Source document:

* * * * *

Re: [PATCH 1/3] iio: light: Add driver for ap3216c

Sven Van Asbroeck <thesven73@xxxxxxxxx> · Mon, 18 Feb 2019 14:35:51 -0500

Hi Jonathan,

Thanks again for your clear and extensive feedback !

On Mon, Feb 18, 2019 at 10:16 AM Jonathan Cameron
<jonathan.cameron@xxxxxxxxxx> wrote:
>
> I suspect that would break lots of devices if it happened, but
> fair enough that explicit might be good.  One option would be
> to document clearly in regmap the requirement that bulk read is ordered.
>

Yes, it would be interesting to hear the regmap people's opinion on ordering.
In the mean time, we can make this explicit.
Re-reading the thread, I can also see that Peter Meerwald-Stadler was first
to spot this race condition.

> What we need to guarantee is:
>
> 1) If the sensor reads on an occasion where the threshold is passed, we do not miss the event
>    The event is the threshold being passed, not the existence of the reading, or how many
>    readings etc.
>
> 2) A data read will result in a value.  There is no guarantee that it will match with the
>    event.  All manner of delays could result in new data having occurred before that read.
>

My feedback was based on two incorrect assumptions:
a. the interrupt fires whenever new PS/ALS values become available (wrong)
b. there are strict consistency guarantees between the THRESH event, and what
userspace will read out (also wrong)

Taking that into account, I am 100% in agreement with your other comments.
Thank you so much for the explanation!

There is one exception, though:

> > +static int ap3216c_write_event_config(struct iio_dev *indio_dev,
> > +                                    const struct iio_chan_spec *chan,
> > +                                    enum iio_event_type type,
> > +                                    enum iio_event_direction dir, int state)
> > +{
> > +       struct ap3216c_data *data = iio_priv(indio_dev);
> > +
> > +       switch (chan->type) {
> > +       case IIO_LIGHT:
> > +               data->als_thresh_en = state;
> > +               return 0;
> > +
> > +       case IIO_PROXIMITY:
> > +               data->prox_thresh_en = state;
> > +               return 0;
> > +
> > +       default:
> > +               return -EINVAL;
> > +       }
> > +static irqreturn_t ap3216c_event_handler(int irq, void *p)
> > +{
> > + if ((status & AP3216C_INT_STATUS_PS_MASK) && data->prox_thresh_en)

* * * * *

Tasks:
**A)** According to the email about the ap3216c driver patch, why does a data read carry no guarantee of matching the event? Answer in one or two sentences.
**B)** Answer these from the email about the ap3216c driver patch:
(i) Who was first to spot the race condition?
(ii) Which two incorrect assumptions was Sven Van Asbroeck's feedback based on?
(iii) What does ap3216c_write_event_config return in the default case?

* * * * *

Calculated properties

## AsCoFe in P-62m, Mn at the Fe position, 1 in 9
r²SCAN results
density of electronic states g(E) within roughly 0.4 eV on either side of the Fermi level: 0.646 states/eV per atom
spin polarization near the Fermi level: -31.12 %
total spin magnetic moment of the cell: 27 μB
max. atomic spin moment m<sub>s</sub>: 3.604 μB

## Al<sub>2</sub>Ga<sub>3</sub>P<sub>2</sub>Sb<sub>3</sub> in R3m, neutral Sb on the Ga site (next to 1 P and 3 Sb), 30-atom cell
r2SCAN+SOC results
remark: doubtful: the average over energy may be far from the value at the Fermi level itself, and can even change the other way
density of electronic states g(E) within roughly 0.4 eV on either side of the Fermi level: 0.091 states/eV per atom

## CsPdTe in C2/m, neutral vacant Cs site, 36-atom cell
r²SCAN results
density of electronic states g(E) within roughly 0.4 eV on either side of the Fermi level: 0.421 states/eV per atom

## Ag7AuCuSn2 in Cm
WC results
density of electronic states g(E) within roughly 0.4 eV on either side of the Fermi level: 0.287 states/eV per atom

## Ba<sub>2</sub>InMg<sub>6</sub> in C2/m, Sr at the Ba position, 1 in 8
r2SCAN+SOC results
density of electronic states g(E) within roughly 0.4 eV on either side of the Fermi level: 0.560 states/eV per atom

## Ca2AgIn8 in P4/mmm, neutral In vacancy (site 1 of 3), 33-atom cell
HISS results
density of electronic states g(E) within roughly 0.4 eV on either side of the Fermi level: 0.347 states/eV per atom

## HfNbTe<sub>4</sub> in P-3m1, Bi at the Nb position, 1 in 4
r2SCAN+D3(BJ) results
density of electronic states g(E) within roughly 0.4 eV on either side of the Fermi level: 0.395 states/eV per atom

## La<sub>2</sub>Pt<sub>2</sub>Y<sub>3</sub> in P-1
r²SCAN results
density of electronic states g(E) within roughly 0.4 eV on either side of the Fermi level: 1.106 states/eV per atom

## ZrRh5P in P4/mmm
AM05 results
density of electronic states g(E) within roughly 0.4 eV on either side of the Fermi level: 0.755 states/eV per atom

## manganese disilicide in I4/mmm
PBEsol results
density of electronic states g(E) within roughly 0.4 eV on either side of the Fermi level: 0.349 states/eV per atom
spin polarization near the Fermi level: 54.15 %
max. atomic spin moment m<sub>s</sub>: 0.994 μB
spin-orbit-induced magnetic anisotropy energy (positive for an easy axis): 0.009 meV/atom
K<sub>u</sub>: 0.122 MJ/m³
orbital magnetic moment of the most magnetic element: -0.002 μB

## uranium diboride in P6/mmm, Nb at the U position, 1 in 12
r²SCAN results
density of electronic states g(E) within roughly 0.4 eV on either side of the Fermi level: 0.855 states/eV per atom

## CrB-type ScSi in Cmcm, Bi substituting for Sc, 25% Bi
r²SCAN results
density of electronic states g(E) within roughly 0.4 eV on either side of the Fermi level: 0.472 states/eV per atom

## Sc2AlSi2 in C2/m, Sb substituting for Si, 1 in 12
HISS results
density of electronic states g(E) within roughly 0.4 eV on either side of the Fermi level: 0.330 states/eV per atom

## Mo<sub>5</sub>Ti<sub>2</sub>V in I4/mmm, Ta at the vanadium position, 1 in 4
HSE06 results
density of electronic states g(E) within roughly 0.4 eV on either side of the Fermi level: 0.858 states/eV per atom

## AlLa<sub>5</sub>Mg<sub>4</sub> in P4/mmm
HSE06 results
density of electronic states g(E) within roughly 0.4 eV on either side of the Fermi level: 0.803 states/eV per atom

## AgAl5 in P-3m1, Pb substituting for Al (site 1 of 3), 1 in 20
TM results
density of electronic states g(E) within roughly 0.4 eV on either side of the Fermi level: 0.387 states/eV per atom

## Si<sub>8</sub>Ta<sub>2</sub>TiV in C2
rev-vdW-DF2 results
density of electronic states g(E) within roughly 0.4 eV on either side of the Fermi level: 0.458 states/eV per atom

## CoPt3 in P-6m2, Fe substituting for Co, 1 in 9
r²SCAN results
density of electronic states g(E) within roughly 0.4 eV on either side of the Fermi level: 0.802 states/eV per atom
spin polarization near the Fermi level: -29.49 %
total spin magnetic moment of the cell: 28.99 μB
max. atomic spin moment m<sub>s</sub>: 3.462 μB

## La<sub>6</sub>PtSe<sub>5</sub> in C2/m
HSE12s results
density of electronic states g(E) within roughly 0.4 eV on either side of the Fermi level: 0.485 states/eV per atom

## CoPtSi in P4/nmm
HSE12 results
density of electronic states g(E) within roughly 0.4 eV on either side of the Fermi level: 0.329 states/eV per atom

## AgAu<sub>3</sub>Bi<sub>4</sub>Sr<sub>4</sub> in P-43m
AM05 results
remark: doubtful
density of electronic states g(E) within roughly 0.4 eV on either side of the Fermi level: 0.121 states/eV per atom

## Ga<sub>8</sub>RhSc<sub>2</sub> in Cmmm, Ta at the Sc position, 1 in 6
PBEsol results
density of electronic states g(E) within roughly 0.4 eV on either side of the Fermi level: 0.335 states/eV per atom

## YPt3Ga3 in R-3
r²SCAN results
density of electronic states g(E) within roughly 0.4 eV on either side of the Fermi level: 0.239 states/eV per atom

## cubic Laves phase Cr<sub>2</sub>Ti, Ga at the Ti position, 1 in 8
r²SCAN results
density of electronic states g(E) within roughly 0.4 eV on either side of the Fermi level: 0.704 states/eV per atom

* * * * *

Activity answers:
**A)** All manner of delays could result in new data having occurred before that read. The read will result in a value, but that value is not guaranteed to match the event.

**B)**
(i) Peter Meerwald-Stadler.
(ii) That the interrupt fires whenever new PS/ALS values become available, and that there are strict consistency guarantees between the THRESH event and what userspace will read out.
(iii) -EINVAL.